Whatever mangled the text must have put a 2 in front of the 7, cause the copy
in my sent mail box has a 1 in front of the 7.?? I never got a copy of my email
from the mailing list, so I never saw the mangled version, just quotes of it. I
assumed you made the typo and didn't want to nit-pick someone trying to help me.
At any rate,? Igor gave me the answer to my question, so unless someone comes
up with a different solution, the problem is solved. (in that sql is not a good
place to solve the problem...)
Thanks,
David
From: R Smith <rsmith at rsweb.co.za>
To: sqlite-users at mailinglists.sqlite.org
Sent: Thursday, February 18, 2016 12:11 PM
Subject: Re: [sqlite] MIN/MAX query
On 2016/02/18 4:59 PM, Igor Tandetnik wrote:
> On 2/18/2016 4:55 AM, R Smith wrote:
>> First of, your intended results require a fundamentally wrong assumption
>> about Sets. (SQL is essentially operating on SETs and sets have no
>> order).
>> You should really have another column, like a primary key ID that notes
>> the position of each line
>
> Looks like L is precisely such an ID. The OP is looking for runs of
> identical (I, V) pairs when the table is scanned in order by (I, L)
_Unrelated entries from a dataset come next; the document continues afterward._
Relaxed structures: Ti3SiB

Hydrostatic pressure was applied to Ti3SiB. The atoms and the lattice relaxed at each pressure.

Ti3SiB (Cmcm), relaxed in PBEsol (doubtful: it relaxed to a cell whose proportions differ from the given one's by over 8%):
{"group": "Cmcm", "cell": {"a": 3.449, "b": 9.578, "c": 8.359}, "sites": [["B", "4a", 0, 0, 0], ["Si", "4c", 0, 0.2305, 0.25], ["Ti", "4c", 0, 0.0615, 0.75], ["Ti", "8f", 0, 0.3611, 0.5471]]}

Ti3SiB (Cmcm), relaxed in HSE06:
{"group": "Cmcm", "cell": {"a": 3.246, "b": 10.269, "c": 8.411}, "sites": [["B", "4a", 0, 0, 0], ["Si", "4c", 0, 0.2448, 0.25], ["Ti", "4c", 0, 0.0496, 0.75], ["Ti", "8f", 0, 0.3631, 0.5444]]}

Ti3SiB (Cmcm), relaxed in HSEsol:
{"group": "Cmcm", "cell": {"a": 3.231, "b": 10.158, "c": 8.365}, "sites": [["B", "4a", 0, 0, 0], ["Si", "4c", 0, 0.2441, 0.25], ["Ti", "4c", 0, 0.0497, 0.75], ["Ti", "8f", 0, 0.3624, 0.5442]]}

Ti3SiB (Cmcm), at 2 GPa, relaxed in r2SCAN:
{"group": "Cmcm", "cell": {"a": 3.337, "b": 9.985, "c": 8.396}, "sites": [["B", "4a", 0, 0, 0], ["Si", "4c", 0, 0.2403, 0.25], ["Ti", "4c", 0, 0.0545, 0.75], ["Ti", "8f", 0, 0.3614, 0.5457]]}

Ti3SiB (Cmcm), at 2 GPa, relaxed in PBEsol (doubtful: it relaxed to a cell whose proportions differ from the given one's by over 8%):
{"group": "Cmcm", "cell": {"a": 3.44, "b": 9.515, "c": 8.329}, "sites": [["B", "4a", 0, 0, 0], ["Si", "4c", 0, 0.23, 0.25], ["Ti", "4c", 0, 0.0619, 0.75], ["Ti", "8f", 0, 0.3608, 0.5472]]}

Ti3SiB (Cmcm), at 2 GPa, relaxed in HSE06:
{"group": "Cmcm", "cell": {"a": 3.238, "b": 10.201, "c": 8.382}, "sites": [["B", "4a", 0, 0, 0], ["Si", "4c", 0, 0.2444, 0.25], ["Ti", "4c", 0, 0.0498, 0.75], ["Ti", "8f", 0, 0.3627, 0.5444]]}

Ti3SiB (Cmcm), at 2 GPa, relaxed in HSEsol:
{"group": "Cmcm", "cell": {"a": 3.248, "b": 10.018, "c": 8.332}, "sites": [["B", "4a", 0, 0, 0], ["Si", "4c", 0, 0.2425, 0.25], ["Ti", "4c", 0, 0.0508, 0.75], ["Ti", "8f", 0, 0.3616, 0.5445]]}

Ti3SiB (Cmcm), at 4 GPa, relaxed in r2SCAN:
{"group": "Cmcm", "cell": {"a": 3.336, "b": 9.899, "c": 8.366}, "sites": [["B", "4a", 0, 0, 0], ["Si", "4c", 0, 0.2394, 0.25], ["Ti", "4c", 0, 0.055, 0.75], ["Ti", "8f", 0, 0.361, 0.5459]]}

Ti3SiB (Cmcm), at 4 GPa, relaxed in PBEsol:
{"group": "Cmcm", "cell": {"a": 3.43, "b": 9.462, "c": 8.301}, "sites": [["B", "4a", 0, 0, 0], ["Si", "4c", 0, 0.2298, 0.25], ["Ti", "4c", 0, 0.0621, 0.75], ["Ti", "8f", 0, 0.3606, 0.5472]]}

Ti3SiB (Cmcm), at 4 GPa, relaxed in HSE06:
{"group": "Cmcm", "cell": {"a": 3.231, "b": 10.128, "c": 8.354}, "sites": [["B", "4a", 0, 0, 0], ["Si", "4c", 0, 0.244, 0.25], ["Ti", "4c", 0, 0.0498, 0.75], ["Ti", "8f", 0, 0.3621, 0.5444]]}

Ti3SiB (Cmcm), at 4 GPa, relaxed in HSEsol:
{"group": "Cmcm", "cell": {"a": 3.264, "b": 9.891, "c": 8.297}, "sites": [["B", "4a", 0, 0, 0], ["Si", "4c", 0, 0.2406, 0.25], ["Ti", "4c", 0, 0.0524, 0.75], ["Ti", "8f", 0, 0.361, 0.5447]]}

Ti3SiB (Cmcm), at 6 GPa, relaxed in r2SCAN:
{"group": "Cmcm", "cell": {"a": 3.332, "b": 9.823, "c": 8.339}, "sites": [["B", "4a", 0, 0, 0], ["Si", "4c", 0, 0.2387, 0.25], ["Ti", "4c", 0, 0.0554, 0.75], ["Ti", "8f", 0, 0.3607, 0.5459]]}

Ti3SiB (Cmcm), at 6 GPa, relaxed in PBEsol:
{"group": "Cmcm", "cell": {"a": 3.421, "b": 9.411, "c": 8.274}, "sites": [["B", "4a", 0, 0, 0], ["Si", "4c", 0, 0.2294, 0.25], ["Ti", "4c", 0, 0.0624, 0.75], ["Ti", "8f", 0, 0.3603, 0.5472]]}

Ti3SiB (Cmcm), at 6 GPa, relaxed in HSE06:
{"group": "Cmcm", "cell": {"a": 3.242, "b": 10.019, "c": 8.326}, "sites": [["B", "4a", 0, 0, 0], ["Si", "4c", 0, 0.2429, 0.25], ["Ti", "4c", 0, 0.0507, 0.75], ["Ti", "8f", 0, 0.3616, 0.5446]]}

Ti3SiB (Cmcm), at 6 GPa, relaxed in HSEsol:
{"group": "Cmcm", "cell": {"a": 3.267, "b": 9.806, "c": 8.269}, "sites": [["B", "4a", 0, 0, 0], ["Si", "4c", 0, 0.2395, 0.25], ["Ti", "4c", 0, 0.0531, 0.75], ["Ti", "8f", 0, 0.3606, 0.5448]]}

> (or, in other words, for each value of I, runs of V's in order by L).
>
> If that's the case, then //...
That was my first impression too Igor, but look again, I goes to 2 while
L is still lingering on 7... the very next line sees L going to 1 while
I is 2 to produce a moment when the order is not at all as sensible and
breaks any formal ordering that can be seen as a run. L will again get
to 7... will it definitely be after I changes?
Perhaps it was late and the OP was tired, but the example is not
sensible as given without another column.